An Artificial Bleaching Agent
While the sun's rays are effective as a bleaching agent, the process is slow; moreover, it would be impossible to expose to the sun's rays the vast quantity of fabrics used in the civilized world of to-day, and the huge and numerous bolts of material which daily come from our looms and factories must therefore be whitened by artificial means. The substance almost universally used as a rapid artificial bleaching agent is chlorine, best known to us as a constituent of common salt. Chlorine is never free in nature, but is found in combination with other substances, as, for example, in combination with sodium in salt, or with hydrogen in hydrochloric acid.
The best laboratory method of securing free chlorine is to heat in a water bath a mixture of hydrochloric acid and manganese dioxide, a compound containing one part of manganese and two parts of oxygen. The heat causes the manganese dioxide to give up its oxygen, which immediately combines with the hydrogen of the hydrochloric acid and forms water. The manganese itself combines with part of the chlorine originally in the acid, but not with all. There is thus some free chlorine left over from the acid, and this passes off as a gas and can be collected, as in Figure. Free chlorine is heavier than air, and hence when it leaves the exit tube it settles at the bottom of the jar, displacing the air, and finally filling the bottle.

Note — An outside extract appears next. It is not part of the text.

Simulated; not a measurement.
{"formula": "Cu3Ga3SiSe8", "space_group": "P-4", "property": "band gap", "method": {"name": "HSE06, without phonons or spin–orbit coupling, but for the values that name the coupling", "program": "dft", "known_error": "In our tests on 80 compounds of Cu or Ag, HSE06 missed the measured gap by 0.35 eV on average, and was usually too narrow."}, "values": {"band_gap_eV": 1.98, "gap_type": "direct", "valence_top_at": "Γ", "conduction_bottom_at": "Γ", "least_direct_gap_eV": 1.98, "band_gap_with_spin_orbit_eV": 1.94}, "structure": {"cell": {"a": 5.612, "c": 10.688}, "sites": [["Cu", "1a", 0, 0, 0], ["Cu", "2g", 0, 0.5, 0.2611], ["Ga", "1c", 0.5, 0.5, 0], ["Ga", "2g", 0, 0.5, 0.7418], ["Si", "1b", 0, 0, 0.5], ["Se", "4h", 0.2479, 0.2488, 0.3895], ["Se", "4h", 0.247, 0.7483, 0.1297]], "relaxed_in": "r²SCAN", "starting_structure": "a calculated one from the Materials Project"}, "ground_state": {"method": "r²SCAN", "program": "dft", "energy_above_hull_meV_per_atom": 6, "band_gap_eV": 1.21, "magnetic_order": "none"}, "notes_on_the_results": {"notes": ["The gap with spin–orbit coupling is HSE06's, less the 0.04 eV that the coupling takes from the gap in r²SCAN on this structure."]}, "run_times": {"this_property": ["HSE06 single point with band energies (15 atoms, 75 k-points, bands at 6 k-points): 67 s on 16 vCPUs (AMD EPYC).", "r²SCAN+SOC single point with band energies (15 atoms, 36 k-points, with a search for the band edges over many further k-points): 78 s on 16 vCPUs (AMD EPYC).", "Together these used 39 vCPU-minutes.", "Of these, the runs added for a study of the band edges with spin–orbit coupling (methods run: r²SCAN+SOC) used 21 vCPU-minutes.", "A calculation may also rest on runs that weren't added for it."]}}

Chlorine is a very active substance and combines readily with most substances, but especially with hydrogen; if chlorine comes in contact with steam, it abstracts the hydrogen and unites with it to form hydrochloric acid, but it leaves the oxygen free and uncombined. This tendency of chlorine to combine with hydrogen makes it valuable as a bleaching agent. In order to test the efficiency of chlorine as a bleaching agent, drop a wet piece of colored gingham or calico into the bottle of chlorine, and notice the rapid disappearance of color from the sample. If unbleached muslin is used, the moist strip loses its natural yellowish hue and becomes a clear, pure white. The explanation of the bleaching power of chlorine is that the chlorine combines with the hydrogen of the water and sets oxygen free; the uncombined free oxygen oxidizes the coloring matter in the cloth and destroys it.
Chlorine has no effect on dry material, as may be seen if we put dry gingham into the jar; in this case there is no water to furnish hydrogen for combination with the chlorine, and no oxygen to be set free.
FIG. - Preparing chlorine from hydrochloric acid and manganese dioxide.